The Nashville Tennessean did not approve. A small editorial the following day published the photograph of three congressional Republicans, including Minority Leader Joseph Martin of Massachusetts. According to the Tennessean, the “Gloat Club” of GOP congressmen in the House of Representatives were positively giddy with delight at the failure of the lending bill and the newspaper was quick to point out those gloating included Herron Pearson, Wirt Courtney, and Joe Byrns, Jr. The Tennessean lamented the three Tennessee Democrats had voted with the Republicans to kill the lending bill “which had already been passed by the Democratic senate” and was “a Democratic measure proposed by the leader of the Democratic party, Franklin Delano Roosevelt.”
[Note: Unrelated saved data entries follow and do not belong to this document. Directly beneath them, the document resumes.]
Computed values

| formula | symmetry | system | theory | remark | energy of the cheapest swap of two unlike atoms [eV] |
|---|---|---|---|---|---|
| Ba$_{2}$Al$_{7}$Si | No. 115 | - | DFT (r2SCAN) | - | -0.31 |
| rhombohedral bismuth telluride | - | - | r2SCAN+rVV10 | - | 1.37 |
| CaGa$_{2}$Al$_{2}$ | No. 139 | - | DFT (r2SCAN) | - | 0.43 |
| Hg3BeSe4 | I-42m | - | hybrid DFT (HSE06) | - | 0.39 |
| ZrFeCo | Imma | - | DFT (r2SCAN) | - | 0.14 |
| Mn$_{6}$Rh$_{5}$Al | No. 65 | - | DFT (r2SCAN) | - | 0.06 |
| tetradymite (Bi$_{14}$Te$_{13}$S$_{8}$) | - | - | r2SCAN+rVV10 | - | 1.34 |
| aluminum telluride | No. 9 | elements: metals | DFT (r2SCAN) | another defect is cheaper | 3.88 |
| Mn$_{3}$CoRu$_{9}$ | No. 1 | - | DFT (r2SCAN) | - | -0.17 |
| scheelite-type calcium molybdate | - | - | DFT (r2SCAN) | - | 5.68 |
| ZnBeSi$_{2}$N$_{4}$ | No. 7 | elements: metals | DFT (r2SCAN) | - | 0.30 |
| FeRh7 | P4332 | elements: metals | DFT (r2SCAN) | - | -0.02 |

Calculated properties

- WTiV2O8 (space group Pm), +3.6% shear strain between [010] and [001]: RPBE DOS within ~0.4 eV of EF 0.370 states/eV per atom, spin polarization near EF 75.14 %, highest spin magnetic moment among all atomic sites 1.552 Bohr magnetons
- ScNbO4 (space group P-4m2), on the lattice of YNbO4: GGA-PBE orientationally averaged effective hole mass (harmonic average) 1.777 m0
- Sn5Ge5Si2 (space group Cm), +3.6% shear strain between [100] and [010]: GGA-PBE DOS within ~0.4 eV of EF 0.113 states/eV per atom, strain-induced change in total energy 4.150 meV atom⁻¹, tangential stress 1.301 GPa
- orthorhombic Ni₅AuSn₂ (space group Amm2), under uniaxial strain of -4.5% in the [010] direction: PBEsol+SOC DOS within ~0.2 eV of EF 0.540 states/eV per atom
- MgNb2O6 (space group P21212): GGA-PBEsol volume per atom 11 Å^3/atom; vs measured: MgNb2O6 (Pbcn): volume = 11.31 Å³/atom (diffraction)
- trigonal Na₂CuBr₃ (space group P3̄m1): HSE calculated energy band gap 3.2 eV
- trigonal TaNb₂P₃ (space group P3̄m1): MACE-MPA-0 (machine-learned potential) elastic stiffness constant C44 144.4 GPa, VRH Poisson's ratio 0.278, polycrystalline longitudinal sound velocity 5.631 km s⁻¹, transverse acoustic velocity vT in polycrystalline form 3.121 km s⁻¹, θD from elastic constants 418.9 K
- monoclinic Cu₂MnF₈ (space group P2₁/c): PBE+U E_f -2.1 eV atom⁻¹
- tetragonal ZnO (space group P4/mmm), (001) biaxial strain, ε = -2%: rev-vdW-DF2 (remark: doubtful) lattice parameter c 3.557 Å, strain along the (001) plane normal -0.372 %
- orthorhombic Ba₂SrTi₃O₉ (space group Amm2), (001) biaxial strain, ε = -0.8%: GGA-PBEsol (remark: doubtful: the cell may not be fully relaxed) ⟨dNN⟩ 2.066 Å, minimum first-shell distance around Ti 1.873 Å, longest Ti bond length in the first coordination shell 2.109 Å
- LiNbS3 (space group R-3), -0.75% uniaxial strain along [1-100]: GGA-PBEsol unit-cell parameter a 6.113 Å, lattice parameter c 17.37 Å, density ρ 3.458 g cm⁻³, ⟨dNN⟩ 2.366 Å, minimum first-shell distance around S 2.331 Å, longest S bond length in the first coordination shell 2.590 Å
- monoclinic TaNbO₅ (space group P2/m), strained +1.12% in shear between [010] and [100]: GGA-PBEsol ⟨dNN⟩ 1.926 Å, minimum first-shell distance around Nb 1.898 Å, longest Nb bond length in the first coordination shell 2.210 Å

Nashville’s other daily newspaper, the Banner was a more conservative publication and owner James Stahlman published an editorial praising Byrns, Person and Courtney. The Banner thought the congressmen “displayed sound judgment, the courage of convictions and a compelling regard for the best interests of the nation when they voted against the President’s latest huge lending-spending bill, the fourth measure of that description he had proposed in the name of recovery.”
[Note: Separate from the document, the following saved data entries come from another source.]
Computed values

r2SCAN run on CdBeGeS3O (P1, no. 1), -2% biaxial strain in the (010) plane finished: lowest optical phonon frequency at Γ (imaginary shown as negative) = 79.57 1/cm, mean high-frequency relative permittivity = 5.268, long-wavelength index of refraction (isotropic average) = 2.295
PBEsol run on TlLi2SbO4 (I-42m, no. 121) finished: lowest optical phonon frequency at Γ (imaginary shown as negative) = 78.82 1/cm, mean high-frequency relative permittivity = 4.966, long-wavelength index of refraction (isotropic average) = 2.229, linear birefringence (e-ray index minus o-ray index) = -0.058
HSE06 run on BiInRb2I6 (R3, no. 146), at 4 GPa finished: lowest optical phonon frequency at Γ (imaginary shown as negative) = 17.29 1/cm
r2SCAN run on HfTiZnIn (P4mm), +1.2% biaxial strain in the (001) plane finished: lowest optical phonon frequency at Γ (imaginary shown as negative) = 95.92 1/cm
PET-OMat-S (machine-learned potential) run on NbSi3CGe3 (R3m, no. 160) finished: lowest optical phonon frequency at Γ (imaginary shown as negative) = 51.45 1/cm
MACE-MPA-0 (machine-learned potential) run on Ir5Ta3 (Amm2, no. 38) finished: lowest optical phonon frequency at Γ (imaginary shown as negative) = 66.80 1/cm
r2SCAN run on CdBe4S2Se3 (Imm2), -1.5% uniaxial strain along [010] finished: lowest optical phonon frequency at Γ (imaginary shown as negative) = 49.17 1/cm, mean high-frequency relative permittivity = 5.643, long-wavelength index of refraction (isotropic average) = 2.376
PET-OMAD-S (machine-learned potential) run on SrHN (I4mm, no. 107) finished: lowest optical phonon frequency at Γ (imaginary shown as negative) = 210.7 1/cm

PET-MAD (a learned potential) gives O hopping along O-Si⁴⁺-O at a Si(110)/SiO2 interface, model G (around 40: Si-O-Si 165° and 133°) at -0.1% strain a final-state energy relative to the initial state of the hop of -0.211 eV and a hopping barrier of 0.594 eV.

Simulation summary

DFT (r2SCAN) predicts that Si at the Σ5 (210)[001] symmetric tilt grain boundary in fcc Cu (substituting for Cu, 7.0 solute atoms per nm²) (remark: the solute changed the boundary's structure) has a nearest-neighbor Si-Cu distance (shortest) of 2.25 Å, a Bader charge qB of the Si impurity of 0.17 e and a Δδn (normal expansion, relative to clean GB) of 0.13 Å.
First-principles data

1. silicon dangling bond with three silicon neighbors after hydrogen addition, close to the interface of HfO2 with Si(001), 0.6 Å into the silicon from its upper (001) interface with HfO2 (interface 1): HSE06 (remark: one site in one model; a lower structure may be missing; this method missed its lab check) H binding energy referenced to an interstitial site 7.9 Å inside the Si (Fermi level at the center of the Si bandgap, positive if favorable) 2.42 eV, binding energy Eb vs. H_i located 7.9 Å into the Si (EF at the Si CBM, positive = bound) 2.07 eV
2. N on Si's site with added H near the interface of Al2O3 on Si(001), 3.5 Å into the Si from interface 1, the upper (001) face of Si against Al2O3: HSE06 (remark: one site in one model; the passivant doesn't stay bonded at the defect; not checked against measurements) H binding energy referenced to an interstitial site 7.9 Å inside the Si (Fermi level at the center of the Si bandgap, positive if favorable) 2.25 eV, binding energy Eb vs. H_i located 7.9 Å into the Si (EF at the Si CBM, positive = bound) 1.82 eV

That same week the New Deal, which was facing a coalition of conservative Democrats siding with the Republican minority in Congress, lost a critical vote on the housing legislation that meant so much to Joe Byrns, Jr. Once again, there was a freshman Democrat apostate who helped to defeat the bill. This time it was young Albert Gore of Tennessee’s Fourth Congressional district; the same district that had routinely returned Cordell Hull to the House of Representatives. By a vote of 191 – 170, the House defeated the $800 million housing bill. Gore was one of 54 Democrats who joined 137 Republicans in voting against considering the housing bill. Gore made his own maiden speech against the housing legislation, which he said was “neither self-liquidating nor low-cost.” Gore’s speech helped to seal the fate of the bill in the House and the Tennessean bitterly acknowledged the young congressman was “a hero” of the defeat of the housing legislation.
Certainly Albert Gore was no conservative, remaining an outspoken liberal throughout his long Congressional career. Perhaps young Joe Byrns, Jr., like his colleague from the neighboring Fourth Congressional district, simply disagreed with the President and the New Deal administration on a legislative program. Still, there were those that were not ready to forget Byrns had run on a “100% Roosevelt” platform against his predecessor.
Joe Byrns, Jr. returned home to Nashville and began to attempt to mend his political fences.